The key to that success: continued economic growth, especially in South Asia and African nations south of the Sahara. Also, the fruits of that growth must be distributed more justly, Kim said.
According to the World Bank, the "extremely poor" are those who have less than one euro (or around $1.25) a day to live on. Estimates show that in 2010, some 1.2 billion people were living in extreme poverty. Around 870 million went hungry every day. Some 6.9 million infants and toddlers die from a lack of food each year.
The World Bank said continued economic growth in emerging markets has helped people escape extreme poverty
If the World Bank had its way, the proportion of the global extremely poor would sink from the current 21 percent to under three percent by 2030. In announcing this new goal, Kim was also making a link to the United Nations Millennium Goals, which called for reducing the number of extremely poor by half between the years 1990 and 2015. The UN achieved this goal in the year 2010.
The economic advancement of countries such as China, India and Brazil has contributed to millions of people being able to escape extreme poverty - even if they are still part of the group of poor who must live on two to 10 dollars a day, Kim said.

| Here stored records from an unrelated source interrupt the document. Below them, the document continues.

Relaxed structures: As2Se3

Sheets with different numbers of (0001) layers were taken from layered As2Se3, stacked as in the bulk. Each sheet stands free in vacuum, and its atoms and in-plane lattice relaxed.

As2Se3 (P-3m1), relaxed in rVV10 (our DFT code):
{"group": "P-3m1", "cell": {"a": 3.857, "c": 9.557}, "sites": [["As", "2d", "1/3", "2/3", 0.1885], ["Se", "1a", 0, 0, 0], ["Se", "2d", "1/3", "2/3", 0.6564]]}

A sheet of As2Se3 (P-3m1), 1 layer, relaxed in HSE06+D3 (VASP):
5
Lattice="3.7392 0 0 -1.8696 3.2382 0 0 0 19.5669" pbc="T T F"
Se 1.87 1.079 6.592
As 0 2.159 8.034
Se 0 0 9.783
As 1.87 1.079 11.533
Se 0 2.159 12.975

A sheet of As2Se3 (P-3m1), 1 layer, relaxed in rVV10 (our DFT code):
5
Lattice="3.8467 0 0 -1.9234 3.3314 0 0 0 19.5669" pbc="T T F"
Se 1.923 1.11 6.494
As 0 2.221 7.974
Se 0 0 9.783
As 1.923 1.11 11.593
Se 0 2.221 13.073

A sheet of As2Se3 (P-3m1), 1 layer, relaxed in r2SCAN+D3(BJ) (our DFT code):
5
Lattice="3.7565 0 0 -1.8783 3.2533 0 0 0 19.5669" pbc="T T F"
Se 1.878 1.084 6.571
As 0 2.169 8.027
Se 0 0 9.783
As 1.878 1.084 11.54
Se 0 2.169 12.996

A sheet of As2Se3 (P-3m1), 1 layer, relaxed in LDA (Quantum ESPRESSO):
5
Lattice="3.7156 0 0 -1.8578 3.2178 0 0 0 19.5669" pbc="T T F"
Se 1.858 1.073 6.598
As 0 2.145 8.054
Se 0 0 9.783
As 1.858 1.073 11.513
Se 0 2.145 12.969

A sheet of As2Se3 (P-3m1), 2 layers, relaxed in HSE06+D3 (VASP):
10
Lattice="3.7395 0 0 -1.8697 3.2385 0 0 0 29.1255" pbc="T T F"
Se 1.87 1.079 6.568
As 0 2.159 8.009
Se 0 0 9.758
As 1.87 1.079 11.505
Se 0 2.159 12.946
Se 1.87 1.079 16.179
As 0 2.159 17.62
Se 0 0 19.367
As 1.87 1.079 21.117
Se 0 2.159 22.558

A sheet of As2Se3 (P-3m1), 2 layers, relaxed in rVV10 (our DFT code):
10
Lattice="3.8521 0 0 -1.926 3.336 0 0 0 29.1255" pbc="T T F"
Se 1.926 1.112 6.5
As 0 2.224 7.976
Se 0 0 9.786
As 1.926 1.112 11.587
Se 0 2.224 13.074
Se 1.926 1.112 16.052
As 0 2.224 17.538
Se 0 0 19.34
As 1.926 1.112 21.15
Se 0 2.224 22.626

A sheet of As2Se3 (P-3m1), 2 layers, relaxed in r2SCAN+D3(BJ) (our DFT code):
10
Lattice="3.7571 0 0 -1.8785 3.2537 0 0 0 29.1255" pbc="T T F"
Se 1.879 1.085 6.595
As 0 2.169 8.051
Se 0 0 9.807
As 1.879 1.085 11.558
Se 0 2.169 13.017
Se 1.879 1.085 16.108
As 0 2.169 17.567
Se 0 0 19.319
As 1.879 1.085 21.075
Se 0 2.169 22.53

A sheet of As2Se3 (P-3m1), 2 layers, relaxed in LDA (Quantum ESPRESSO):
10
Lattice="3.7202 0 0 -1.8601 3.2218 0 0 0 29.1255" pbc="T T F"
Se 1.86 1.074 6.772
As 0 2.148 8.224
Se 0 0 9.954
As 1.86 1.074 11.678
Se 0 2.148 13.146
Se 1.86 1.074 15.979
As 0 2.148 17.448
Se 0 0 19.172
As 1.86 1.074 20.901
Se 0 2.148 22.353

A sheet of As2Se3 (P-3m1), 3 layers, relaxed in HSE06+D3 (VASP):
15
Lattice="3.7398 0 0 -1.8699 3.2388 0 0 0 38.684" pbc="T T F"
Se 1.87 1.08 6.596
As 0 2.159 8.037
Se 0 0 9.785
As 1.87 1.08 11.531
Se 0 2.159 12.972
Se 1.87 1.08 16.157
As 0 2.159 17.598
Se 0 0 19.342
As 1.87 1.08 21.086
Se 0 2.159 22.527
Se 1.87 1.08 25.713
As 0 2.159 27.153
Se 0 0 28.899
As 1.87 1.08 30.647
Se 0 2.159 32.088

A sheet of As2Se3 (P-3m1), 3 layers, relaxed in rVV10 (our DFT code):
15
Lattice="3.854 0 0 -1.927 3.3376 0 0 0 38.684" pbc="T T F"
Se 1.927 1.113 6.508
As 0 2.225 7.983
Se 0 0 9.792
As 1.927 1.113 11.593
Se 0 2.225 13.079
Se 1.927 1.113 16.055
As 0 2.225 17.539
Se 0 0 19.342
As 1.927 1.113 21.145
Se 0 2.225 22.629
Se 1.927 1.113 25.605
As 0 2.225 27.091
Se 0 0 28.892
As 1.927 1.113 30.701
Se 0 2.225 32.176

A sheet of As2Se3 (P-3m1), 3 layers, relaxed in r2SCAN+D3(BJ) (our DFT code):
15
Lattice="3.7568 0 0 -1.8784 3.2534 0 0 0 38.684" pbc="T T F"
Se 1.878 1.084 6.605
As 0 2.169 8.06
Se 0 0 9.816
As 1.878 1.084 11.568
Se 0 2.169 13.027
Se 1.878 1.084 16.132
As 0 2.169 17.59
Se 0 0 19.342
As 1.878 1.084 21.094
Se 0 2.169 22.552
Se 1.878 1.084 25.657
As 0 2.169 27.116
Se 0 0 28.868
As 1.878 1.084 30.624
Se 0 2.169 32.079

A sheet of As2Se3 (P-3m1), 3 layers, relaxed in LDA (Quantum ESPRESSO):
15
Lattice="3.7218 0 0 -1.8609 3.2232 0 0 0 38.684" pbc="T T F"
Se 1.861 1.074 6.947
As 0 2.149 8.398
Se 0 0 10.127
As 1.861 1.074 11.85
Se 0 2.149 13.318
Se 1.861 1.074 16.151
As 0 2.149 17.616
Se 0 0 19.342
As 1.861 1.074 21.068
Se 0 2.149 22.533
Se 1.861 1.074 25.366
As 0 2.149 26.835
Se 0 0 28.557
As 1.861 1.074 30.286
Se 0 2.149 31.737

Nb 5.437 0.004 10.86
Nb 5.434 4.701 10.865
Be 0.005 0.002 11.27
Be 4.072 2.35 11.288
Be 0.005 4.7 11.271
Be 4.075 7.046 11.285
Nb 2.721 0.002 11.77
Nb 6.786 2.353 11.772
Nb 2.722 4.694 11.782
Nb 6.793 7.05 11.765
Mn 6.753 0.001 13.209
Mn 0.699 1.21 13.209
Mn 0.702 3.49 13.21
Mn 6.759 4.698 13.214
Mn 0.697 5.907 13.212
Mn 0.697 8.188 13.212
Mn 4.753 1.173 13.268
Mn 2.726 2.352 13.271
Mn 4.76 3.527 13.268
Mn 4.759 5.871 13.27
Mn 2.718 7.047 13.264
Mn 4.754 8.228 13.269
Nb 6.762 2.348 14.71
Nb 2.752 4.704 14.708
Nb 6.754 7.051 14.706
Nb 2.743 9.396 14.699
Zn 0 0 15.221
Be 4.08 2.35 15.222
Zn 0.005 4.699 15.223
Be 4.073 7.05 15.221
Nb 5.402 0.004 15.735
Nb 1.399 2.351 15.737
Nb 5.411 4.696 15.744
Nb 1.391 7.048 15.733
Mn 3.394 1.172 17.173
Mn 7.457 1.208 17.231
Mn 5.436 2.348 17.179
Mn 3.399 3.528 17.174
Mn 7.456 3.488 17.232
Mn 1.401 4.701 17.234
Mn 3.401 5.872 17.176
Mn 7.455 5.91 17.234
Mn 5.428 7.051 17.172
Mn 3.394 8.227 17.175
Mn 7.452 8.189 17.234
Mn 1.394 9.398 17.229
Nb 1.36 2.35 18.679
Nb 5.433 4.701 18.673
Nb 1.368 7.053 18.672
Nb 5.432 9.393 18.661
Be 0.001 0 19.172
Be 4.078 2.346 19.158
Be 0 4.702 19.173
Be 4.081 7.05 19.155
Nb 2.719 0.001 19.578
Nb 6.788 2.343 19.6
Nb 2.717 4.704 19.583
Nb 6.8 7.052 19.596
Mn 4.795 1.125 21.091
Mn 0.646 1.16 21.1
Mn 2.692 2.338 21.08
Mn 0.678 3.509 21.097
Mn 4.766 3.564 21.075
Mn 6.788 4.718 21.1
Mn 0.726 5.904 21.111
Mn 4.719 5.891 21.095
Mn 2.727 7.072 21.101
Mn 0.696 8.225 21.106
Mn 4.744 8.224 21.099
Mn 6.803 9.371 21.106
Nb 2.738 0.112 22.329
Nb 6.794 6.982 22.325
Nb 6.727 2.393 22.357
Nb 2.71 4.618 22.357
Be 4.086 2.357 22.822
Zn 0.009 4.688 23.242

A (001) slab (6 Be, 24 Mn, 16 Nb and 2 Zn atoms), relaxed in PBEsol with the first 20 atoms held:
48
Lattice="4.6997 0 0 0 8.1483 0 0 0 29.9432" pbc="T T F"
Nb 0 2.724 11.799
Nb 2.35 6.785 11.805
Mn 1.211 0.699 13.21
Mn 3.489 0.699 13.21
Mn 0 6.752 13.214
Mn 2.35 2.722 13.263
Mn 1.171 4.756 13.264
Mn 3.529 4.756 13.264
Nb 0 2.749 14.711
Nb 2.35 6.756 14.722
Zn 0 0.003 15.222
Be 2.35 4.077 15.222
Nb 2.35 1.397 15.722
Nb 0 5.405 15.732
Mn 0 1.401 17.229
Mn 1.171 3.397 17.179
Mn 3.529 3.397 17.179
Mn 2.35 5.432 17.181
Mn 1.211 7.454 17.234
Mn 3.489 7.454 17.234
Zn 0 8.14 7.205
Be 2.35 4.086 7.647
Nb 2.35 1.383 8.099
Nb 0 5.408 8.084
Mn 0 1.352 9.356
Mn 1.157 3.394 9.383
Mn 3.542 3.394 9.383
Mn 2.35 5.459 9.388
Mn 1.171 7.463 9.362
Mn 3.528 7.463 9.362
Nb 2.35 1.354 10.855
Nb 0 5.436 10.875
Be 0 0.005 11.291
Be 2.35 4.072 11.309
Nb 2.35 1.366 18.662
Nb 0 5.432 18.66
Be 0 0.002 19.181
Be 2.35 4.079 19.168
Nb 0 2.718 19.579
Nb 2.35 6.797 19.597
Mn 1.183 0.691 21.106
Mn 3.516 0.691 21.106
Mn 2.35 2.711 21.102
Mn 1.166 4.759 21.103
Mn 3.534 4.759 21.103
Mn 0 6.783 21.108
Nb 0 2.721 22.297
Nb 2.35 6.792 22.299

A (100) slab (12 Be, 48 Mn, 32 Nb and 4 Zn atoms), relaxed in PBEsol with the first 44 atoms held:
96
Lattice="4.6997 0 0 0 15.6632 0 0 0 31.0765" pbc="T T F"
Be 2.35 3.912 12.162
Be 2.35 7.828 12.162
Be 2.35 11.743 12.162
Be 2.35 15.659 12.162
Mn 1.171 1.953 12.842
Mn 3.529 1.953 12.842
Mn 1.171 9.785 12.842
Mn 3.529 9.785 12.842
Nb 0 4.405 13.514
Mn 2.35 5.868 13.516
Nb 0 7.317 13.49
Nb 0 12.237 13.514
Mn 2.35 13.7 13.516
Nb 0 15.148 13.49
Nb 2.35 0.495 14.841
Mn 0 2.003 14.838
Nb 2.35 8.327 14.841
Mn 0 9.834 14.838
Nb 2.35 3.412 14.871
Nb 2.35 11.243 14.871
Mn 1.211 5.814 15.538
Mn 3.489 5.814 15.538
Mn 1.211 13.646 15.538
Mn 3.489 13.646 15.538
Be 0 3.91 16.236
Zn 0 7.826 16.236
Be 0 11.742 16.236
Zn 0 15.658 16.236
Mn 1.211 2.006 16.933
Mn 3.489 2.006 16.933
Mn 1.211 9.838 16.933
Mn 3.489 9.838 16.933
Nb 2.35 4.409 17.601
Mn 0 5.818 17.633
Nb 2.35 7.326 17.63
Nb 2.35 12.241 17.601
Mn 0 13.65 17.633
Nb 2.35 15.157 17.63
Nb 0 0.504 18.982
Mn 2.35 1.953 18.956
Nb 0 3.416 18.958
Nb 0 8.336 18.982
Mn 2.35 9.784 18.956
Nb 0 11.247 18.958
Mn 1.239 5.787 7.653
Mn 3.461 5.787 7.653
Zn 0 7.961 7.866
Zn 0 15.543 7.994
Be 0 3.889 8.237
Be 0 11.793 8.345
Mn 1.109 1.967 8.892
Mn 3.59 1.967 8.892
Mn 1.199 9.888 8.883
Mn 3.5 9.888 8.883
Nb 2.35 4.307 9.393
Nb 2.35 7.377 9.384
Mn 0 5.874 9.467
Nb 2.35 12.234 9.456
Mn 0 13.67 9.529
Nb 2.35 15.161 9.52
Mn 2.35 1.924 10.794
Nb 0 8.329 10.832
Mn 2.35 9.798 10.839
Nb 0 0.502 10.852
Nb 0 3.446 10.858
Nb 0 11.259 10.851
Mn 1.201 5.876 11.465
Mn 3.499 5.876 11.465
Mn 1.176 13.704 11.473
Mn 3.524 13.704 11.473
Mn 1.195 5.873 19.622
Mn 3.504 5.873 19.622
Mn 1.16 13.705 19.628
Mn 3.54 13.705 19.628
Be 2.35 0.006 20.346
Be 2.35 3.935 20.336
Be 2.35 7.806 20.348
Be 2.35 11.736 20.337
Mn 1.183 1.984 21.014
Mn 3.517 1.984 21.014
Mn 1.181 9.761 21.012
Mn 3.519 9.761 21.012
Nb 0 4.422 21.584
Nb 0 7.315 21.6
Nb 0 12.205 21.66
Mn 2.35 13.702 21.671
Nb 0 15.2 21.67
Mn 2.35 5.865 21.792
Nb 2.35 0.552 22.911
Mn 0 2.044 22.883
Nb 2.35 3.557 22.904
Nb 2.35 8.21 22.908
Mn 0 9.704 22.889
Nb 2.35 11.197 22.91
Mn 1.136 13.7 23.47
Mn 3.564 13.7 23.47

A (10-1) slab (12 Be, 48 Mn, 32 Nb and 4 Zn atoms), relaxed in PBEsol:
96
Lattice="9.3994 0 0 0 11.2998 0 0 0 26.0747" pbc="T T F"
Zn 0.001 0.112 7.261
Be 2.337 5.797 7.612
Mn 7.093 2.997 7.971
Mn 2.367 3.453 8.011
Nb 4.731 6.837 8.187
Nb 9.375 6.886 8.175
Mn 1.208 9.409 8.408
Mn 8.181 9.404 8.399
Mn 3.412 9.391 8.478
Mn 6.02 9.377 8.47
Nb 2.359 0.719 8.779
Nb 7.042 0.682 8.772
Nb 4.741 2.401 8.954
Nb 9.372 2.354 8.953
Mn 1.091 4.733 9.21
Mn 3.568 4.743 9.203
Mn 5.963 4.785 9.255
Mn 8.161 4.779 9.265
Nb 2.353 7.29 9.648
Mn 4.661 10.902 9.596
Nb 7.043 7.303 9.671
Mn 0.017 10.868 9.693
Be 7.049 2.92 10.215
Be 2.349 2.962 10.209
Be 0 8.596 10.222
Be 4.697 8.609 10.221
Mn 0.008 6.29 10.64
Mn 4.683 6.29 10.651
Nb 2.366 9.936 10.812
Nb 7.028 9.946 10.805
Mn 1.151 1.11 11.141
Mn 3.545 1.099 11.122
Mn 5.85 1.075 11.15
Mn 8.238 1.09 11.165
Nb 9.392 3.544 11.533
Nb 4.707 3.551 11.515
Nb 2.348 5.209 11.682
Nb 7.045 5.202 11.696
Mn 1.219 7.777 12.08
Mn 3.485 7.769 12.084
Mn 5.916 7.767 12.083
Mn 8.176 7.776 12.082
Nb 4.7 10.236 12.44
Nb 9.397 10.216 12.433
Mn 2.357 2.53 12.543
Mn 7.041 2.516 12.55
Be 2.349 0.231 13.023
Zn 4.698 5.869 13.042
Zn 9.397 5.879 13.033
Be 7.049 0.217 13.052
Mn 2.341 9.231 13.525
Mn 7.057 9.217 13.532
Nb 0 1.512 13.635
Nb 4.697 1.532 13.642
Mn 1.216 3.98 13.991
Mn 3.477 3.972 13.993
Mn 5.919 3.971 13.995
Mn 8.185 3.978 13.99
Nb 2.346 6.545 14.379
Nb 7.048 6.539 14.392
Nb 4.692 8.203 14.541
Nb 0.007 8.197 14.559
Mn 5.851 10.637 14.933
Mn 1.15 10.673 14.924
Mn 3.539 10.658 14.91
Mn 8.244 10.649 14.953
Nb 2.329 1.801 15.27
Nb 7.065 1.812 15.263
Mn 4.708 5.458 15.434
Mn 9.383 5.457 15.424
Be 9.397 3.139 15.853
Be 4.7 3.152 15.852
Be 2.35 8.828 15.859
Be 7.048 8.786 15.865
Mn 4.717 0.879 16.382
Nb 2.343 4.445 16.404
Nb 7.052 4.457 16.426
Mn 9.361 0.845 16.478
Mn 1.263 6.963 16.82
Mn 3.461 6.968 16.81
Mn 5.79 7.015 16.865
Mn 8.268 7.004 16.871
Nb 0.041 9.347 17.121
Nb 4.673 9.394 17.121
Nb 7.059 11.028 17.295
Nb 2.343 11.065 17.303
Mn 1.32 2.371 17.605
Mn 8.112 2.357 17.597
Mn 3.481 2.344 17.676
Mn 5.907 2.338 17.666
Nb 0.031 4.91 17.888
Nb 4.675 4.862 17.9
Mn 7.066 8.295 18.064
Mn 2.393 8.751 18.104
Be 7.036 5.95 18.462
Zn 4.701 0.336 18.813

Pre-condition for tackling poverty
The World Bank president said that continued growth in emerging markets was a pre-condition for achieving this new goal. Further investments in education and in public institution were also necessary, he said. Concentration must also be placed on dealing with the after- effects of natural catastrophes, with climate change being a fundamental threat to economic development and eradicating poverty, he noted.
A step in the right direction
The World Bank said it would consider this new goal more closely than in the past and would regularly remind legislators from its 188 member states of the aim of eradicating extreme poverty by 2030. Kim said his organization would measure progress in meeting the goal and publish results in an annual report.
Mikkel Barslund is a political scientist with the Center for European Policy Studies, and believes the World Bank is on the right track. "The change must take place through economic development in the individual countries, but the World Bank can have a certain amount of influence by frequently calling attention to the problem," he said.
Criticism from Attac
But some have also criticized the World Bank's development plan. "The World Bank's strategy is to open up markets and put world trade at centerstage, but this often ends up destroying the existence of small farmers," said Roland Süss, of the globalization-critical network Attac.
China, he pointed out, went about things quite differently. "The country first safeguarded its structures, and then opened up its markets. So it took the exact opposite approach to the one being propagated by the World Bank and the International Monetary Fund," Süss said.